Sourdough Discard Pretzels

DO NOT use diastatic malt for the wash. It made them taste like brewing malt. But the texture was good, the pretzels for very soft/chewy inside, but the outside wasn't dark and didn't have the pretzel flavor. Try sugar or baking soda bath. When making buns, push them down as they rise up and form a ball.

12 Pretzels - [ ] is 1/3rd of recipe. This made 5 pretty small pretzels/pretzel buns; use normal amount

  • [66 g] - 3/4 cup + 2 tablespoons (198g) water

  • ]75.6 g] - 1 cup (227g) sourdough starter, unfed/discard

  • [120 g] - 3 cups (360g) King Arthur Unbleached Bread Flour

  • [9 g] 1/4 cup (28g) King Arthur Baker's Special Dry Milk or nonfat dry milk

  • [6 g] - 2 tablespoons (18g) non-diastatic malt powder or 1 tablespoon (14g) granulated sugar

  • [⅓ tsp] - 1 tablespoon butter or vegetable oil

  • [3 g] - 1 1/2 teaspoons (9g) salt

  • [⅔ tsp] - 2 teaspoons instant yeast

  • Topping - Try sugar or baking soda bath.

  • [3 g] - 1 tsp - 1 tablespoon granulated sugar or non-diastatic malt powder

  • [9 g] - 2 tablespoons (28g) water

  • pretzel salt

  • 2 tablespoons (28g) melted butter, optional

  1. Line a baking sheet with parchment paper. Spray cooking spray.

  2. Mix and knead the dough ingredients — by hand, mixer, or bread machine — to make a cohesive, fairly smooth dough. It should be slightly sticky; if it seems dry, knead in an additional tablespoon or two of water. (Kneading by hand for about 5 mins worked okay; try mixer next time).

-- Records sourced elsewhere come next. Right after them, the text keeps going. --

First-principles data

DFT-r2SCAN run on Tb2SmPmN4 (P2/m) finished: valence-band separation E_v1 − E_v2 = 0.00 eV
DFT-r2SCAN run on Sn2Co2VNb (Pm) finished: valence-band separation E_v1 − E_v2 = 0.00 eV
DFT-r2SCAN run on Mg9Si5 (R-3) finished: valence-band separation E_v1 − E_v2 = 0.00 eV
r²SCAN+rVV10 run on C20H11ClN2O2 (P-1) finished: valence-band separation E_v1 − E_v2 = 0.16 eV
r²SCAN+rVV10 run on C18H18O6Zn (C2) finished: valence-band separation E_v1 − E_v2 = 0.00 eV
DFT-r2SCAN run on W3CeRb2O12 (R-3m) finished: valence-band separation E_v1 − E_v2 = 0.07 eV
DFT-r2SCAN run on MgCs3H5 (I4/mcm) finished: valence-band separation E_v1 − E_v2 = 1.00 eV
r²SCAN+rVV10 run on NbAgBa3S6 (R-3c) finished: valence-band separation E_v1 − E_v2 = 0.00 eV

  3. Cover the dough and let it rest for 45 minutes. It will rise minimally.

  4. Preheat the oven to 350°F.

  5. Turn the dough out onto a lightly greased work surface, fold it over a few times to gently deflate it, then divide it into 12 pieces, each weighing about 2 1/4 to 2 1/2 ounces.

  6. Roll each piece of dough into an 18" rope. Shape each rope into a pretzel.

  7. Dissolve the malt in the water. Brush the pretzels with the solution, and sprinkle lightly with coarse pretzel salt.

  8. Bake the pretzels for 25 to 30 minutes, until they're a light golden brown. Note: This is correct; there's no need to let the shaped pretzels rise before baking.

  9. Remove the pretzels from the oven, and brush with melted butter.